In the few months leading up to Aiden weaning, he would only ask for my milk once every other day or so. Sometimes only every 3 days. "I want Mommy's milk" he'd say, Or, " I want Mommy's boobies!" from around two years of age until then, nursings were something that I only gave him when he asked for them, I didn't just offer all the time as part of a routine for nap or bedtime. I was getting tired of it too sometimes wondering when he was going to be done. Other times, I would look down at him suckling away, looking so much like a little boy instead of a baby and throughly cherish the short time we had left for this special mommy-son bonding. There were times when I wondered if we would still be nursing when he was three years old, my anticipated limit on nursing my child.
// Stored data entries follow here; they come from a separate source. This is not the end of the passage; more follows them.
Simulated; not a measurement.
{"formula": "Tl2HfSe3", "space_group": "P2_1/m", "property": "point defect", "of": {"defect": "interstitial H"}, "method": {"name": "DD-RSH-CAM supercell at one k-point, with the atoms held where r²SCAN+rVV10 left them after a search in PBEsol, and corrected for its size", "program": "VASP 6.6.1, with our DFT code for the band gap and the permittivities, and pydefect 0.10.1 for the correction", "known_error": "Hydrogen's levels were 0.13 eV from measured ones on average in eight semiconductors."}, "notes": ["Charges from +1 to −1 were calculated, in a supercell of 48 atoms whose images lie 11.3 Å apart. There, at one mean-value k-point, away from Γ, VASP relaxed eleven defect structures with PBEsol, and then, with r²SCAN+rVV10, the best at each charge that the defect held. A relaxation stops, often at its first step in the second functional, once it is predicted to gain under 4 meV more in the first or 8 meV in the second, and that gain is counted. One that runs out of steps may have up to 50 meV left. The size correction (after Kumagai and Oba) uses a static permittivity of 21 to 29 by axis.", "Only its likeliest places were calculated, so a lower one may have been missed. Only the nearest neighbours are listed, so longer bonds may be left out.", "The remaining notes are on the crystal's structure and ground state.", "Without spin–orbit coupling, a narrow gap in r²SCAN+rVV10 of a compound of Sb, Te, Hg or Tl can be too wide as well as too narrow.", "With spin–orbit coupling a gap in r²SCAN+rVV10 is usually too narrow, so it needn't be nearer the real one than the gap without."], "caution": "Some of these results are doubtful; see the notes after them.", "values": {"host_band_gap_eV": 1.09}, "structure": {"cell": {"a": 8.146, "b": 3.882, "c": 10.623, "beta": 97.39}, "sites": [["Tl", "2e", 0.0639, 0.25, 0.1587], ["Tl", "2e", 0.7504, 0.25, 0.5038], ["Hf", "2e", 0.4101, 0.25, 0.8345], ["Se", "2e", 0.1307, 0.25, 0.69], ["Se", "2e", 0.4526, 0.25, 0.2891], ["Se", "2e", 0.6913, 0.25, 0.0139]], "relaxed_in": "r²SCAN+rVV10", "starting_structure": "a measured one from the Crystallography Open Database"}, "ground_state": {"method": "r²SCAN+rVV10", "program": "our DFT code", "energy_above_hull_meV_per_atom": 0, "magnetic_order": "none"}, "notes_on_the_results": {"notes": ["VASP then ran DD-RSH-CAM on two of the defect's structures and on the perfect cell, with the atoms held. Those are the states that were stable in r²SCAN or might become so, and the hybrid hasn't tested any other charge. The valence-band top is the perfect cell's highest level, moved by r²SCAN's step from its k-point to the true top, and the gap of 1.1 eV is DD-RSH-CAM's by our DFT code. These values leave out spin–orbit coupling, which narrows the ground state's gap by 0.13 eV. DD-RSH-CAM's share of exact exchange falls from 100% at short range to 11% at long range, which is the inverse of the crystal's electronic permittivity, and is half way between at 0.4 Å. Where a band edge is made of d levels whose shell isn't full, DD-RSH-CAM's gap can be far too wide: by 1 to 3 eV in the monoxides from MnO to NiO (Liu et al., 2020, J. Phys.: Condens. Matter 32, 015502). In our tests it is 0.7 eV too wide in TiO₂, whose shell is empty, and in LiCoO₂, whose cobalt has no moment, it is 6.5 eV where HSE06 gives 4.2.", "As the Fermi level rises through the gap, the defect's charge seems to go from +1 to −1. (+1/−1) isn't settled: at a charge of 0, its electron might trap itself in so polar a crystal, and no distortion that would trap it was calculated. Whatever that state's energy, the charges +1 and −1 cross 0.65 eV above the valence-band top and 0.43 eV below the conduction-band bottom, so the donor level is at least that deep. The charge of −1 may not be stable at all, since the state at a charge of 0 may lie lower.", "Counting from the valence-band top, the study from r²SCAN+rVV10's energies, in HSE06's gap of 1.0 eV, has (+1/−1) at 0.43 eV. That puts (+1/−1) 0.60 eV below HSE06's conduction-band bottom.", "At a charge of +1, it has 1 Se at 1.51 Å. At a charge of −1, it has 2 Hf at 1.88 Å."]}, "run_times": {"this_property": ["Our DFT code, r²SCAN DFPT permittivity and Born charges with their ground state (12 atoms, 120 k-points, further k-points of its own for the field's response): 9 s on one H100 GPU.", "Our DFT code, RPA@r²SCAN dielectric matrix at one q-point with its ground state (12 atoms, 2 k-points, 1,390 empty bands, 150 eV screening cutoff): 62 s on 16 vCPUs (Intel Xeon).", "Our DFT code, DD-RSH-CAM single point (12 atoms, 48 k-points): 7.3 min on 16 vCPUs (Intel Xeon).", "Our DFT code, DD-RSH-CAM's screened stand-in single point with band energies (12 atoms, 48 k-points, bands at 1 k-point): 8.4 min on 16 vCPUs (Intel Xeon).", "Our DFT code, r²SCAN single point, 2 runs (12 atoms): 16 s (30 k-points) and 35 s (120 k-points) on 4 vCPUs (AMD EPYC).", "Our DFT code, r²SCAN single point with band energies (12 atoms, 72 k-points, bands at 137 k-points): 18 s on 16 vCPUs (AMD EPYC).", "Our DFT code, r²SCAN single point with band energies (12 atoms, 72 k-points, bands at 28 k-points): 30 s on 4 vCPUs (AMD EPYC).", "Our DFT code, HSE06 single point with band energies (12 atoms, 48 k-points, bands at 1 k-point): 3.3 min on 16 vCPUs (AMD EPYC).", "Our DFT code, r²SCAN single point with band energies (12 atoms, 70 k-points, bands at 4 k-points): 19 s on 4 vCPUs (AMD EPYC).", "Our DFT code, r²SCAN DFPT Γ-point phonons, permittivity and Born charges with their ground state (12 atoms, 72 k-points, 270-point k-mesh for the density and further k-points of its own for the field's response): 11 s on one H100 GPU.", "pydefect, finite-size charge corrections, 13 runs: 1 to 2 s each on 4 vCPUs (AMD EPYC), summing to 25 s.", "Its runs, timed or not, include those on the perfect crystal, and the semilocal search for the defect's structures."]}}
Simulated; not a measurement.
{"formula": "PrTa3O9", "space_group": "P2_1/m", "property": "relaxed structure and formation energy", "method": {"name": "r²SCAN", "program": "our DFT code", "known_error": "On compounds of trivalent lanthanides with 4f in the core in our tests, it missed measured volumes by 1.5% and five formation enthalpies by 0.1 eV per atom on average. Its competing phases and elements may have used any of our builds. Put on one zero, their energies agreed within 0.13 meV per atom in nine of ten, but about one magnetic run in fifty ended in another state."}, "notes": ["A learned potential took the relaxation's first steps, and DFT finished it. No distortion of lower symmetry was looked for, except any that an order of spins or orbitals brings, so the crystal may be unstable against one.", "The values with spin–orbit coupling rest on a further run, with no atom moved. All the others leave it out. In our tests on six compounds, our DFT code and VASP differed by 0.01 eV per atom on average in the coupling's effect on the formation energy.", "The hull is built from a list of measured and predicted phases of these elements, in the same method. Most of those were relaxed by a learned potential and then loosely by DFT, which in a few left the potential's cell as it was.", "A label such as Ta1 counts that element's sites, in the structure's order.", "The formation energy is relative to double hcp Pr, bcc Ta and O₂ molecules.", "Pr is calculated as trivalent, with its 4f electrons held in the core, so their moment and levels are left out. Its PAW file is pslibrary's, regenerated with an added f projector that was set by agreement with VASP.", "Holding 4f in the core leaves false steps in formation energy from one lanthanide to the next. In our tests against measurement, and relative to La₂O₃, the sesquioxides in plain r²SCAN are bound too weakly by 0.4 eV for each Pr, 0.25 for Nd and 0.1 for Sm, and too strongly by up to 0.1 for Tb to Er and 0.2 for Tm. Gd's and Lu's, with 4f in the valence, are 0.15 and 0.2 too weak on that scale. The steps are smaller in alloys. The energy above the hull mostly cancels these steps. A frozen 4f shell overstates the lanthanides' contraction. In our r²SCAN tests against measured cells, insulators' volumes were typically 2% too large with Pr or Nd and 1 to 2% too small with Dy to Tm, against 0.5% too large with Y, La or Lu. Pr's filled 4f level can really lie above the anions' bands, and narrow the gap greatly. Pr₂O₃'s measured optical gap is 3.9 eV (quoted by Boust et al., arXiv:2110.00400), while in our test HSE06 gave 5.3 with Pr's 4f shell frozen.", "The gap in r²SCAN is usually too narrow, unless a real 4f level lies inside it.", "Its values with spin–orbit coupling are our DFT code's without it, plus the changes that VASP finds in r²SCAN, since our DFT code can't add it with our PAW files that hold 4f electrons in the core."], "values": {"formation_energy_eV_per_atom": -3.29, "energy_above_hull_meV_per_atom": 0, "band_gap_eV": 3.75, "gap_is_direct": false, "least_direct_gap_eV": 3.88, "density_g_per_cm3": 8.13, "volume_Å3_per_atom": 13.0, "magnetic_order_without_4f_moments": "none", "formation_energy_with_spin_orbit_eV_per_atom": -3.268, "band_gap_with_spin_orbit_eV": 3.69, "least_direct_gap_with_spin_orbit_eV": 3.81, "dimensions_of_bonding": 3, "is_polar": false, "nearest_neighbours_Å": {"Ta–O": 1.84, "Pr–O": 2.46}, "neighbours": {"Pr": "8 O at 2.46 to 2.53 Å [1 more O at 3.31 Å]", "Ta1 and Ta2": "6 O at 1.84 to 2.20 Å [TaO₆ octahedron, uneven bonds, angles 77 to 106°]", "O1 and O6": "2 Ta at 1.84 to 1.99 Å (150 to 152° apart)", "O2, O3 and O4": "2 Ta at 1.96 to 2.01 Å (133 to 154° apart) and 1 Pr at 2.50 to 2.53 Å", "O5": "2 Ta at 2.01 and 2.20 Å (103° apart) and 2 Pr at 2.46 and 2.53 Å"}, "shortest_distances_of_other_pairs_Å": {"Ta–Ta": 3.3, "Pr–Ta": 3.51, "Pr–Pr": 3.96}, "lowest_mixture_of_other_formulas": [{"formula": "PrTa7O19", "space_group": "P-6c2", "share_of_atoms": 0.692, "formation_energy_eV_per_atom": -3.198, "structure_is_from": "the Materials Project"}, {"formula": "PrTaO4", "space_group": "P2/c", "share_of_atoms": 0.308, "formation_energy_eV_per_atom": -3.473, "structure_is_by_analogy": true}], "energy_above_that_mixture_meV_per_atom": -7}, "measured": ["Measured at an unlisted temperature: a = 5.405 Å, b = 7.568 Å, c = 8.196 Å and β = 92.38° (Schaffrath et al., Zeitschrift für anorganische und allgemeine Chemie 565, 54, 1988; COD 1540897). The relaxed volume is 0.9% larger. In the measured cell, the relaxed fractional coordinates put every atom within 0.06 Å of its measured place.", "Measured: volume 12.88 Å³/atom (diffraction)."], "structure": {"cell": {"a": 5.44, "b": 7.571, "c": 8.215, "beta": 92.42}, "sites": [["Pr", "2e", 0.0331, 0.25, 0.4337], ["Ta", "2a", 0, 0, 0], ["Ta", "4f", 0.4743, 0.0072, 0.6995], ["O", "2e", 0.0831, 0.25, 0.9856], ["O", "2e", 0.3565, 0.25, 0.6623], ["O", "2e", 0.4452, 0.25, 0.3115], ["O", "4f", 0.1561, 0.5535, 0.7876], ["O", "4f", 0.2681, 0.5367, 0.4672], ["O", "4f", 0.316, 0.5476, 0.1223]], "relaxed_in": "r²SCAN", "before_relaxation": {"source": "a measured one from the Crystallography Open Database", "space_group": "P2_1/m", "cell": {"a": 5.405, "b": 7.568, "c": 8.196, "beta": 92.38}, "sites": [["Pr", "2e", 0.0335, 0.25, 0.4359], ["Ta", "2a", 0, 0, 0], ["Ta", "4f", 0.4738, 0.0073, 0.6996], ["O", "2e", 0.0821, 0.25, 0.9881], ["O", "2e", 0.3623, 0.25, 0.659], ["O", "2e", 0.4506, 0.25, 0.3054], ["O", "4f", 0.1548, 0.555, 0.7871], ["O", "4f", 0.2698, 0.5367, 0.4684], ["O", "4f", 0.3191, 0.5404, 0.1228]]}}, "notes_on_the_results": {"notes": ["Through its 8 O, Pr shares edges with 2 Pr and 6 Ta, and corners with 4 Ta. Through its 6 O, Ta1 shares corners with 2 Pr and 6 Ta (Ta–O–Ta 133 to 152°). Through its 6 O, Ta2 shares edges with 3 Pr and 1 Ta, and corners with 1 Pr and 4 Ta (Ta–O–Ta 133 to 154°).", "Another structure of this formula, one built by analogy with a form of CeTa₃O₉, in space group C2/m, lies 8 meV per atom above the crystal.", "The relaxed crystal is itself among the listed phases, one from the Materials Project, and the Materials Project or the COD lists a sample in its space group.", "No moments survive from a start with parallel spins.", "The band gap is indirect, from a point near k = (0.16, 0.33, −0.15) to the zone-boundary point k = (0, 0, 0.5). The least direct gap lies at the zone-boundary point k = (0, 0, 0.5). Here k is in the reciprocal axes of the conventional cell.", "In VASP's r²SCAN, the gap with spin–orbit coupling is 3.68 eV, against 3.75 eV without it."]}, "run_times": {"relaxation_and_ground_state": ["The learned potential PET-OMat, first guess at the structure, which DFT may not use (26 atoms): 9 s on 4 vCPUs (AMD EPYC).", "Our DFT code, r²SCAN single point, 2 runs (26 atoms): 15 s (112 k-points) and 18 s (24 k-points, spin-polarised) on 4 vCPUs.", "Our DFT code, r²SCAN relaxation (26 atoms, 24 k-points, 6 steps): 25 s on 4 vCPUs (Intel Xeon 6975P-C).", "Our DFT code, r²SCAN single point with band energies (26 atoms, 24 k-points, bands at 74 k-points): 3 s on one H100 GPU.", "Our DFT code, r²SCAN single point with band energies, 2 runs (26 atoms, 24 k-points): 9 s (bands at 15 k-points) and 26 s (bands at 36 k-points) on 4 vCPUs (AMD EPYC)."]}}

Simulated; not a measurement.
{"formula": "CeNi2F8", "space_group": "C2/m", "property": "effective masses", "method": {"name": "r²SCAN+U without spin–orbit coupling or phonons, as the bare bands' conductivity masses, averaged over each edge's carriers at 300 K", "program": "The DFT code and BoltzTraP2 26.3.1"}, "notes": ["A carrier's mass is the harmonic mean over directions.", "The distance to the next band is the least at one k-point, among the states within 0.1 eV of the edge.", "The moments are held in their order, which a real crystal may have lost at 300 K. Another order, even of nearly the same energy, can halve or double a heavy mass.", "Values are capped at 50 mₑ. A heavier mass is only rough, and the interpolation's noise can make it far too light.", "These masses can depend strongly on the U, and with the same U two codes differed by a quarter in one of our tests. Real carriers in such a crystal may hop as small polarons, which are left out.", "The remaining notes are on the crystal's structure and ground state.", "In our tests on five chlorides and bromides, the gap in r²SCAN with a U was up to 1.5 eV too narrow. We have tested no fluoride, whose gap may be several eV too narrow.", "r²SCAN+U can choose the wrong magnetic order, or give one to a crystal that really has none."], "caution": "Some of these results are doubtful; see the notes after them.", "structure": {"cell": {"a": 6.299, "b": 9.621, "c": 3.897, "beta": 101.91}, "sites": [["Ce", "2a", 0, 0, 0], ["Ni", "4h", 0, 0.3402, 0.5], ["F", "4g", 0, 0.2334, 0], ["F", "4i", 0.3737, 0, 0.1794], ["F", "8j", 0.1937, 0.1262, 0.5775]], "relaxed_in": "r²SCAN+U (U = 1 eV on Ce and 2.4 eV on Ni)", "starting_structure": "a calculated one from the Alexandria database"}, "values": {"electron_mass_mₑ": 47, "electron_masses_by_direction_mₑ": {"along c": 18, "along b": "over 50", "normal to the bc plane": "over 50"}, "electron_density_of_states_mass_mₑ": 41, "effective_density_of_conduction_states_at_300_K_per_cm3": 6.7e+21, "distance_to_the_next_conduction_band_of_its_spin_eV": 0.0, "hole_mass_mₑ": 3.8, "hole_masses_by_direction_mₑ": {"along a": 1.9, "along b": 3.8, "normal to the ab plane": "over 50"}, "hole_density_of_states_mass_mₑ": 5.3, "effective_density_of_valence_states_at_300_K_per_cm3": 3.1e+20, "distance_to_the_next_valence_band_of_its_spin_eV": 0.28}, "ground_state": {"method": "r²SCAN+U", "program": "dft", "energy_above_hull_meV_per_atom": 221, "magnetic_order": "antiferromagnetic"}, "notes_on_the_results": {"notes": ["Electrons: 18.0 mₑ along c, 220 along b and 250 normal to the bc plane, with a harmonic mean of 46.8. Their density-of-states mass, with all bands and valleys, is 41.4 mₑ. At the edge's own wavevector, the next band of its spin lies 0.02 eV higher. Among the states within 0.1 eV of the edge, that vertical distance falls to zero.", "Holes: 1.95 mₑ along a, 3.79 along b and 330 normal to the ab plane, with a harmonic mean of 3.84. Their density-of-states mass, with all bands and valleys, is 5.35 mₑ. At the edge's own wavevector, the next band of its spin lies 0.41 eV lower. Among the states within 0.1 eV of the edge, that vertical distance falls to about 0.28 eV.", "The gap of these bands, 0.97 eV, is well under HSE06's, 2.02, but HSE06 can overstate the gaps of such compounds, so either may be the nearer.", "The conduction band may be cerium's 4f, which r²SCAN misplaces.", "The magnetic cell is twice as large as the crystal's primitive cell. That folds the bands, so the next band can be the same one, brought from another wavevector.", "A check of the slopes at some points suggests that the interpolation makes the electrons about 13% too heavy."], "on_the_method": {"known_error": "We have no test on magnets or on bands as narrow as its electrons' and holes', whose masses depend strongly on the functional and the U, and whose real carriers often hop as small polarons."}}, "run_times": {"this_property": ["r²SCAN+U single point with band energies, 6 runs (22 atoms, 160 k-points, spin-polarised): from 59 s (bands at 72 k-points) to 2.0 min (bands at 160 k-points) on 16 vCPUs (Intel Xeon), summing to 9.2 min.", "BoltzTraP2, band interpolation and Boltzmann transport (22 atoms, 34 bands, 295 irreducible k-points): 10 s on 4 vCPUs (AMD EPYC).", "Together these used 2.5 vCPU-hours."]}}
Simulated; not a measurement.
{"formula": "CsZnSbTe3", "space_group": "Cmcm", "property": "orbital make-up of the electronic states", "method": {"name": "r²SCAN+rVV10, with Löwdin's projections of the states", "program": "our DFT code", "known_error": "In our tests on 61 crystals, our DFT code and VASP agreed within 0.05 eV on a centre and 1 point on a share nine times in ten, but another choice of orbitals often changes a share by 10 to 60% of itself, and typically moves a centre by 0.1 eV, or by 0.3 for an early metal's d and 0.7 for a metal's p."}, "notes": ["Our DFT code projects the states on free atoms' orbitals, made orthogonal by Löwdin's method, and our own script averages over energy, so counts and shares are approximate.", "A shell's centre is the mean energy of the middle 80% of its filled states, over all its element's atoms, and its marks are the means around their 10% and 90% points. Its count includes its share of the bonds, so a formally empty shell has one too.", "In our tests against measurement (in arXiv:1505.05245 and arXiv:2007.11150), r²SCAN put the d states of Zn and Cd 1.6 to 3.2 eV too high.", "Energies are from the Fermi level, and states are counted down to −17 eV. A shell may have gaps between its marks, so its centre is a mean and needn't be a level. Weight in a distant band can pull a mark far out, and the centre too.", "Densities of states are of both spins, and are converged to about 5%, except beside narrow peaks and in dips. Those at the Fermi level are averaged over about 0.1 eV, so beside a steep edge they take in its tail.", "The empty d shell of Cs isn't projected on, though those of Ca, Sr and Ba are. So the other atoms' figures take in part of that weight, and can read up to about a fifth higher than they would beside one of those three.", "The rest of the states lies in shells that aren't named, such as most elements' outer s, or in no orbital, as between the atoms. Most metals' empty p shells aren't projected on, so their neighbours' counts and shares take in part of that weight.", "These states are calculated without spin–orbit coupling, which would split Cs 5p, Sb 5p and Te 5p."], "caution": "The crystal's structure or ground state is in some doubt; see the notes after the results.", "values": {"filled_shells": {"Cs 5p": {"electrons_per_atom": 6.0, "centre_eV": -8.9, "lower_mark_eV": -9.1, "upper_mark_eV": -8.7}, "Zn 3d": {"electrons_per_atom": 10.0, "centre_eV": -7.07, "lower_mark_eV": -7.2, "upper_mark_eV": -7.0}, "Sb 5s": {"electrons_per_atom": 1.9, "centre_eV": -8.79, "lower_mark_eV": -12.3, "upper_mark_eV": -1.7}, "Sb 5p": {"electrons_per_atom": 2.7, "centre_eV": null, "lower_mark_eV": null, "upper_mark_eV": -2.1}, "Te 5s": {"electrons_per_atom": 1.9, "centre_eV": -10.9, "lower_mark_eV": -12.2, "upper_mark_eV": -7.2}, "Te 5p": {"electrons_per_atom": 4.7, "centre_eV": -2.24, "lower_mark_eV": -5.1, "upper_mark_eV": -0.9}}, "states_at_the_fermi_level_per_eV_per_atom": 0.032, "mean_states_per_eV_per_atom_in_ranges_from_the_fermi_level": {"−1.5 to 0 eV": 0.66, "−0.3 to 0 eV": 0.057, "0 to 0.3 eV": 0.024, "0 to 1.5 eV": 0.071}, "shares_at_the_fermi_level_percent": {"Te 5p": 45, "Sb 5p": 31, "Sb 5s": 10, "Te 5s": 2, "the rest": 11}, "states_at_the_fermi_level_per_eV_per_atom_of_its_element": {"Zn 3d": 0.001, "Sb 5s": 0.02, "Sb 5p": 0.06, "Te 5s": 0.002, "Te 5p": 0.029}}, "structure": {"cell": {"a": 4.399, "b": 16.523, "c": 11.623}, "sites": [["Cs", "4c", 0, 0.2587, 0.25], ["Zn", "4c", 0, 0.5473, 0.25], ["Sb", "4a", 0, 0, 0], ["Te", "4c", 0, 0.9495, 0.25], ["Te", "8f", 0, 0.375, 0.5511]], "relaxed_in": "r²SCAN+rVV10", "starting_structure": "a calculated one, made by putting other elements into a structure from the Materials Project or the Crystallography Open Database and relaxing it with the learned potential PET-OMat"}, "ground_state": {"method": "r²SCAN+rVV10", "program": "our DFT code", "energy_above_hull_meV_per_atom": 0, "magnetic_order": "none"}, "notes_on_the_results": {"notes": ["Part of Sb 5p lies far down, among the s bands, which pull its lower mark down to −10.0 eV, and can pull its centre too, which comes out at −4.09 eV, so neither is given as a value.", "Within 1.5 eV of the Fermi level the density of states, per eV and atom and averaged over about 0.1 eV, is highest (1.51) at −1.30 eV. It stays above half of that from −1.73 to −0.93 eV, which reaches beyond those 1.5 eV. Within 1.5 eV of the Fermi level it is lowest (0.015) at +0.05 eV.", "The remaining notes are on the crystal's structure and ground state.", "The ground state's bands, in r²SCAN+rVV10, touch or overlap only slightly, and that functional can close a real gap."]}, "run_times": {"this_property": ["Our DFT code, r²SCAN+rVV10 single point with density of states (12 atoms, 192 k-points, 1,536-point k-mesh for the density of states): 57 s on 16 vCPUs (AMD EPYC)."]}}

At the end of September when I found out I was pregnant, I had visions of us nursing through my pregnancy with my big round belli cuddling in bed like the true granola parents I take some of my ideas from. That vision was abruptly turned around as soon as my morning, (all day) sickness hit in full force. I was feeling so awful and that meant I didn't want anyone touching me, especially when it came to nursing my 2 and a half year old. A week went by with no nursings during that first week of sick time and Aiden didn't ask for it. On one good day I felt guilty so I nursed him to sleep for naptime mainly because I missed our closeness. Then another week went by and he never mentioned it. Then one night, he asked for, "Mommy's milk" before bedtime and since I happened to be feeling ok that night I happily nursed him. I looked down at his beautiful little face and remembered all the different stages in his young life through which we had nursed. I was so happy that I could comfort and nourish him in this way for as long as we did. I whispered to my husband to please go get our camera to document our last nursing session. I hope that through this photo, more women will become more comfortable with the normalcy of breastfeeding their young children. If not in doing it themselves, but at the very least becoming more comfortable with the idea that breastfeeding does not have to stop at 6 or 12 months of age. That is does not need to be covered up with a Hooter Hider and can be done discreetly anytime and anywhere. That it is quite possibly the best way we can nourish our babies and toddlers conveniently with love.